Last year, a bellwether exchange traded fund (ETF) tracking the MSCI EAFE Index surged 31. 6% while the biggest S&P 500-dedicated ETF gained “just” 17. 8%, marking the first time in a long time that international stocks beat domestic peers.
To add to the international ebullience, that MSCI EAFE-tracking ETF was 200 basis points less volatile than the S&P 500 on annualized basis. So it’s understandable that advisors and retail investors are alike are renewing their affinity for ex-US stocks and the related ETFs. Speaking of international ETFs, advisors have more to pick from thanks to some recent launches.
Enter the JPMorgan International Dynamic ETF (NYSE: JIDE), which debuted on Wednesday, Jan. 28. That new ETF is actively managed, adding to the issuer’s status as the largest issuer of such ETFs and extending what’s an interesting rivalry with another firm. Think of the new ETF as an actively managed spin on MSCI EAFE-tracking index funds and passive ETFs.
JIDE Details
JIDE is a large-cap blend fund, though it holds some mid-cap names and it’s not limited at the sector level or by various investment styles.

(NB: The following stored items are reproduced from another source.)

Crystal record: MoCoCu2 (P4mm)

This crystal was derived from TiCoCu2 (P4mm; itself made from TiCu by substitution) by replacing Ti by Mo.

Structure relaxed by PBEsol in a DFT program. Relaxed separately: the machine-learned potential MACE-MPA-0.

Computing times, on virtual CPUs of a shared Intel Xeon (Granite Rapids) server
Method | k-points | One run
PBEsol | 13×13×7 | 50 s on 1 CPU
r2SCAN | 13×13×7 | 69 s on 1 CPU
MACE-MPA-0 | n/a | under 1 s on 1 CPU
One run is the wall time to compute the 4-atom cell from scratch, at fixed geometry with those k-points, plus any analysis of its bands, orbitals and charges, which differs between methods.

The cell's proportions changed by 50% as it relaxed. The properties listed below are for a state with no moment on Co. The plasma energy is the unscreened one, from the bands' slopes on the Fermi surface, which was sampled on a fine grid of its own, and not on the k-mesh. It is not the plasmon's energy, which is shifted by transitions between bands. Among metals that have been measured, Drude fits to optical data mostly come within 10% of such values for simple and noble metals. They are up to about 40% lower for transition metals and their compounds, and lower still for strongly correlated ones. The mean over directions is a root mean square, and can be far from the value in any one direction: here the values in the basal plane and along c differ by a factor of up to 1.6. The product ρλ of resistivity and mean free path follows from the Fermi surface alone, which was sampled on a fine grid of its own, and not on the k-mesh. It assumes one mean free path λ for all electrons, and gives neither ρ nor λ by itself. The smaller it is, the less resistivity a thin film's or wire's surfaces add. As a guide to real films it is rough: among metals that have been measured, fits to resistivity against thickness match it for some, and are larger for most, at times tenfold. The mean over directions is a harmonic one, and can be far from the value in any one direction: here the values in the basal plane and along c differ by a factor of up to 2.5.

The crystal is tetragonal (P4mm). Its primitive cell in JSON:
{"lattice_angstrom": [[2.647, 0.0, 0.0], [0.0, 2.647, 0.0], [0.0, 0.0, 6.8722]], "species": ["Mo", "Co", "Cu", "Cu"], "fractional": [[0.5, 0.5, 0.6086], [0.0, 0.0, 0.3671], [0.0, 0.0, 0.8937], [0.5, 0.5, 0.1305]]}

Method | Formation energy (eV/atom) | Volume per atom (Å³) | Drude plasma energy (mean over directions), in eV | Resistivity times mean free path, ρλ (mean over directions), in 10⁻¹⁶ Ω m²
PBEsol | 0.143 | 12.04 | 4.99 | 9.9
MACE-MPA-0 | 0.136 | 12.73 | n/a | n/a

It has no band gap in PBEsol, and the states at the Fermi level are mainly Co d and Mo d. The force field EAM has no result, as it relaxes the crystal to another structure.

At 0 K, PBEsol finds no imaginary vibration in a supercell of 128 atoms. In PBEsol it is unstable against its elements.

“JIDE is designed to give investors a dynamic edge in the Foreign Large Blend category, which is a vital building block for many U. S. investors now increasing global diversification," said Travis Spence, Global Head of ETFs at J. P. Morgan Asset Management, in a statement. "JIDE stands out by leveraging our global research and the expertise of our seasoned portfolio managers, offering a flexible, best-ideas approach to international investing that's built to navigate changing markets. "
The new ETF has 108 long positions – a small number compared to passive ETFs in this category. However, concentration risk isn’t a concern as JIDE’s top 10 holdings range in weight from 1. 58% to 3. 39%, confirming a well-balanced portfolio.
As is the case with many diversified international developed markets funds, JIDE has a value feel to it due to a combined 52. 2% weight to financial services, industrial and healthcare stocks, but as noted above, the new ETF isn’t limited to value or any other factor.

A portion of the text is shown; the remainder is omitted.